As part of this work, a team pored over daily data on yields from hundreds of animals after late-spring temperatures rose as much as 5 deg C above the average of previous years. While the warmer months normally see a drop in yield, the researchers found that heat stress in April had directly resulted in an additional decline of nearly 11 per cent in milk production among healthy crossbred cattle.

“The animal is fighting physiologically to adjust itself, and also give 2 or 3 litres of milk,” said Ashutosh, the team’s leader, who goes by one name.

India, the world’s largest producer of milk, generates more than 200 million tonnes every year. The dairy industry, which relies on 80 million farmers across the country, most with small herds, has grown steadily and now accounts for nearly 5 per cent of India’s economy.

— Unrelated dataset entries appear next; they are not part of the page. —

# Properties predicted by machine learning for materials that may not exist

We ran ML-r2SCAN on a neutral missing Dy atom (V_Dy) in TlDy3Te2 [Immm] (Dy-rich conditions) and found that its defect formation energy is 2.20 eV.
We ran ML-r2SCAN+rVV10 with HSE06 band edges on matlockite-type PbBrF(001) with a tetragonal PbTiO3(100) overlayer and found that its valence band offset (PbTiO3 relative to PbBrF) is 2.08 eV.
When an InGaSeO6(10-14) slab [R32] (from the bulk band edges) is calculated with ML-HSE06, the E_vac − E_VBM is 9.12 eV.
We ran ML-HSE06 on CrV3O6 [C2/m] and found that its estimated energy band gap is 1.82 eV.
When I4/mmm TiAl3(001) on P-4m2 HgCdTe2(001) [zincblende (100)] is calculated with ML-r2SCAN+rVV10 with HSE06 band edges (remark: this method failed a lab check), the barrier height Φ_Bn is -0.34 eV.
We ran ML-r2SCAN+rVV10 with HSE06 band edges on rhombohedral AlF3(01-12) contacted by cubic Ta3Al2C(100) (remark: this method failed a lab check) and found that its barrier height Φ_Bn is 2.95 eV.
When a-SiO2/a-HfO2 (oxide layer: 50% Dy + 50% Nd) is calculated with ML-r2SCAN (remark: a learned potential made the glass; this method failed a lab check; the HfO2 is largely crystalline), the ΔVt is -0.495 V.
We ran ML-r2SCAN+rVV10 on HgAl4P4Se [R3m] and found that its heat of formation is -0.63 eV per atom.
We ran ML-r2SCAN+rVV10 on cubic CoGa(110)/cubic BaSnO3(110) (remark: this method failed a lab check) and found that its work of separation is 1.51 J m⁻².
We ran ML-HSE06 + SOC on In0.25Ga0.75As0.6875Sb0.3125/InAsP (P fraction 0.8125) (substrate: InP(001)) (remark: this method failed a lab check) and found that its conduction band offset (InAs0.1875P0.8125 relative to In0.25Ga0.75As0.6875Sb0.3125) is 0.01 eV.
When potassium manganese trichloride [P6_3/mmc] is calculated with ML-r2SCAN+U+rVV10 and HSE06, the high-frequency dielectric constant ε_∞ is 2.83.
When In0.5625Ga0.4375As/In0.25Al0.75As on Al0.125Ga0.875Sb(001) is calculated with ML-HSE06 + SOC (remark: this method failed a lab check), the valence band offset (In0.5625Ga0.4375As relative to In0.25Al0.75As) is 0.27 eV.
We ran ML-r2SCAN on Rb2SrTe3O12 [P-1] and found that its CBM effective mass is 0.67 m0.
When Hf19.3Zr10.9Al4.9O59N5.8 glass is calculated with ML-r2SCAN+rVV10 (remark: a learned potential made the glass), the formation energy relative to the pure elements is -3.44 eV per atom.
We ran ML-r2SCAN on Co3Ir on amorphous ZrO2 (remark: a learned potential made the glass) and found that its ideal work of separation with unrelaxed surfaces is 2.12 J m⁻².
When LiBa2Co2N3 [C2/c] is calculated with ML-HSE06, the high-frequency dielectric constant ε_∞ is 7.22.
When Ca4PtO6 [R-3c] is calculated with ML-r2SCAN, the effective hole mass is 2.35 m0.
When Si/MgS (substrate: Si0.4375Ge0.5625(001)) is calculated with ML-HSE06 + SOC (remark: this method failed a lab check), the valence band offset (Si relative to MgS) is 2.21 eV.
When an YbBe2Te4(101) slab [Pnma] is calculated with ML-r2SCAN, the surface energy per unit area is 0.32 J m⁻².
When In0.25Al0.125Ga0.625As/AlP (substrate: GaAs(001)) is calculated with ML-HSE06 + SOC (remark: this method failed a lab check), the conduction band offset (AlP relative to In0.25Al0.125Ga0.625As) is -0.23 eV.
We ran ML-r2SCAN on V12Co3Ni [Pmmm] and found that its Drude plasma frequency is 2.71 eV.
When a Zr5Al3(100) slab [I4/mcm] is calculated with ML-r2SCAN, the WF is 3.72 eV.
When N on O's site in In2MoO4(TeO3)2 [P21/c] is calculated with ML-DD-RSH-CAM (remark: further charges may be stable), the ε(0/-) − E_v is 2.15 eV.
We ran ML-r2SCAN+U on Cu3V4O12 [Im-3] and found that its elastic shear modulus is 126 GPa.
When rhombohedral PdCoO2(01-15)/orthorhombic SrBi2Ta2O9(100) is calculated with ML-r2SCAN+rVV10 (remark: this method failed a lab check), the work of separation is 1.65 J m⁻².
When NbN on ZnO(0001) is calculated with ML-r2SCAN, the interfacial energy is -1.77 J m⁻².
We ran ML-r2SCAN on the (0001) surface of Ir5B4 [P63/mmc] and found that its WF is 5.15 eV.
We ran ML-RPBE on a lanthanum scandium oxide(100) slab [Pnma] and found that its RPBE-calculated nitrogen adsorption energy ΔE_N* is 1.91 eV.
We ran ML-r2SCAN+rVV10 on a Ba5P4(010) slab [Pnma] (from the bulk band edges) and found that its E_vac − E_VBM is 4.04 eV.
We ran ML-r2SCAN+rVV10 on Rb2LiRuCl6 [P-3m1] and found that its CBM effective mass is 9.6 m0.
We ran an ML model of a dielectric-dependent hybrid + SOC on SrHf0.75Ti0.25O3/Ba0.5Sr0.5HfO3 (substrate: PbZrO3(001)) (remark: this method failed a lab check) and found that its conduction band offset (Ba0.5Sr0.5HfO3 relative to SrHf0.75Ti0.25O3) is 1.04 eV.
We ran an ML model of a dielectric-dependent hybrid + SOC on PbSn0.75Ti0.25O3/BiGa0.5Y0.5O3 (substrate: Ba0.5Pb0.5TiO3(001)) (remark: this method failed a lab check) and found that its conduction band offset (BiGa0.5Y0.5O3 relative to PbSn0.75Ti0.25O3) is 0.56 eV.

In a sign of the country’s craving for dairy products – from slow-cooked chai to curd and cheese to the butter and cream that go into seemingly every dish – only a small fraction of the massive production goes to exports.

Stress on animals is just one way that extreme heat is challenging this crucial industry. In announcing a 4 per cent rise in milk prices last week – the second increase this year – dairy producers cited a nearly 20 per cent jump in the cost of feed for cattle.

While rising prices for fuel and other necessities have not helped, scientists and farmers point to how extreme weather is exacerbating an already troubling fodder deficit that is holding India’s dairy industry back from further growth.

The wilting heat came earlier this year than usual, with temperatures frequently reaching 45 deg C in April and soaring as high as 49 deg C in May. And it stayed hot for long stretches.

Rainfall, on the other hand, was erratic. The fields were flooded in earlier months when farmers expected less rain, while during the period that precipitation would help mitigate the heat, rainfall was below the norm. In the state of Punjab, farmers reported as much as a 15 per cent drop in the wheat harvest, which affected the availability and quality of cattle fodder.

“Production of wheat came down, so the price of cattle fodder, particularly wheat straw, went up,” said Sudhir Kumar Tyagi, who procures milk from farmers in the state of Uttar Pradesh and supplies it to parts of the area around New Delhi, the capital.

“From March to September, the milk production normally remains low, and it picks up again after that,” he said. “But this year, because of intense and prolonged heat, the decline in summertime production of milk was 10 to 15 per cent more.”